▸ **Aim of the task**: Everything in the listing below from the line containing "Zn 6.494 -4.138 -9.456" through the line containing "Zn -0.104 -6.047 -5.604" must be repeated exactly; the remaining lines are not wanted.

▸ **Data provided**:
Relaxed structures: Zn4S2SeTe

One point defect at a time was put into Zn4S2SeTe: Zn vacancy (site 2 of 4); S-on-Se antisite; Zn-on-Te antisite. The perfect cell has 32 atoms. Its lattice was held, and the atoms relaxed.

A neutral Zn vacancy (site 2 of 4) in Zn4S2SeTe (Pm), 32-atom cell, spin-polarized, relaxed in PBE (VASP):
31
Lattice="-6.6025 0 -6.9706 6.6087 0 -6.9765 6.6056 -8.0627 -0.0029" pbc="T T T"
Se 4.07 -6.047 -12.749
S 7.427 -8.054 -11.612
Zn 3.259 -4.094 -11.546
Zn -0.249 -4.006 -9.555
Zn 6.494 -7.956 -9.456
Zn 6.494 -4.138 -9.456
S 4.092 -0.068 -9.367
S 4.155 -8.026 -9.313
S 4.155 -4.068 -9.313
Zn 3.474 -6.047 -8.154
Zn -3.053 -2.015 -8.232
Zn 3.553 -2.016 -8.235
Te 0.806 -6.047 -8.133
Te 7.786 -6.047 -8.124
Te 0.871 -2.02 -8.128
Zn 6.621 -6.047 -5.754
Se -2.493 -2.041 -5.773
Se 4.112 -1.99 -5.776
Se 4.121 -6.047 -5.744
Zn -0.104 -6.047 -5.604
Zn -0.015 -2.018 -5.611
Zn 6.59 -2.014 -5.614
S 7.434 -8.059 -4.652
S 7.434 -4.035 -4.652
Zn 9.861 -8 -4.576
S 0.818 -4.04 -4.635
Zn 3.242 -3.994 -4.555
Zn -3.364 -0.038 -4.552
Zn -0.252 -0.025 -2.581
S 4.089 -3.963 -2.393
Te 0.868 -2.011 -1.154

A neutral S-on-Se antisite in Zn4S2SeTe (Pm), 32-atom cell, relaxed in PBE (VASP):
32
Lattice="-6.6025 0 -6.9706 6.6087 0 -6.9765 6.6056 -8.0627 -0.0029" pbc="T T T"
Se 4.117 -6.047 -12.732
S 7.453 -8.051 -11.625
Zn 3.202 -4.034 -11.547
Zn 6.498 -8.059 -9.479
Zn -0.108 -4.038 -9.46
Zn 6.498 -4.035 -9.479
S 10.744 -8.044 -9.373
S 4.139 -8.054 -9.336
S 4.139 -4.04 -9.336
Zn 10.088 -6.047 -8.203
Zn -3.107 -2.025 -8.215
Zn 3.499 -2.006 -8.218
Te 0.873 -6.047 -8.121
Zn 3.519 -6.047 -8.121
Te 7.441 -6.047 -8.122
Te 0.857 -2.013 -8.138
S 4.122 -6.047 -5.762
Se -2.485 -2.01 -5.761
Se 4.12 -2.022 -5.764
Zn 6.52 -6.047 -5.651
Zn 0 -6.047 -5.641
Zn 0.013 -2.024 -5.642
Zn 6.618 -2.007 -5.645
S 7.403 -8.052 -4.651
S 7.403 -4.042 -4.651
Zn 9.805 -8.06 -4.576
Zn 3.255 -7.999 -4.632
Zn 3.255 -4.095 -4.632
S 0.845 -4.043 -4.649
Zn 6.495 -8.056 -2.49
S 4.136 -4.05 -2.396
Te 0.854 -2.019 -1.164

A neutral Zn-on-Te antisite in Zn4S2SeTe (Pm), 32-atom cell, relaxed in PBE (VASP):
32
Lattice="-6.6025 0 -6.9706 6.6087 0 -6.9765 6.6056 -8.0627 -0.0029" pbc="T T T"
Se 4.164 -6.047 -12.626
S 0.875 -0.005 -11.712
Zn 3.198 -3.991 -11.513
Zn 6.372 -7.402 -9.698
Zn 6.372 -4.692 -9.698
Zn -0.122 -3.861 -9.38
S 10.706 -8.036 -9.326
S 4.081 -4.026 -9.321
S -2.525 -0.005 -9.318
Te 0.799 -6.047 -8.201
Zn 3.437 -6.047 -8.206
Te 7.37 -2.397 -8.228
Zn -3.212 -2.032 -8.182
Zn 3.394 -1.999 -8.185
Te 0.765 -1.634 -8.225
Zn 10.285 -6.047 -8.065
Zn 7.57 -6.047 -7.885
Se 4.26 -6.047 -5.812
Se -2.482 -2.023 -5.763
Se 4.123 -2.008 -5.766
Zn 0.078 -6.047 -5.704
Zn 0.028 -2.008 -5.721
Zn 6.633 -2.023 -5.724
Zn 6.807 -6.047 -5.51
S 0.872 -4.027 -4.738
Zn 3.267 -8.032 -4.624
Zn 3.267 -4.062 -4.624
S 7.424 -3.971 -4.566
S 0.818 -0.06 -4.563
Zn 3.195 -0.04 -4.539
Zn -0.125 -0.17 -2.407
S 4.097 -4.059 -2.35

▸ **Solution to the exercise**:
Zn 6.494 -4.138 -9.456
S 4.092 -0.068 -9.367
S 4.155 -8.026 -9.313
S 4.155 -4.068 -9.313
Zn 3.474 -6.047 -8.154
Zn -3.053 -2.015 -8.232
Zn 3.553 -2.016 -8.235
Te 0.806 -6.047 -8.133
Te 7.786 -6.047 -8.124
Te 0.871 -2.02 -8.128
Zn 6.621 -6.047 -5.754
Se -2.493 -2.041 -5.773
Se 4.112 -1.99 -5.776
Se 4.121 -6.047 -5.744
Zn -0.104 -6.047 -5.604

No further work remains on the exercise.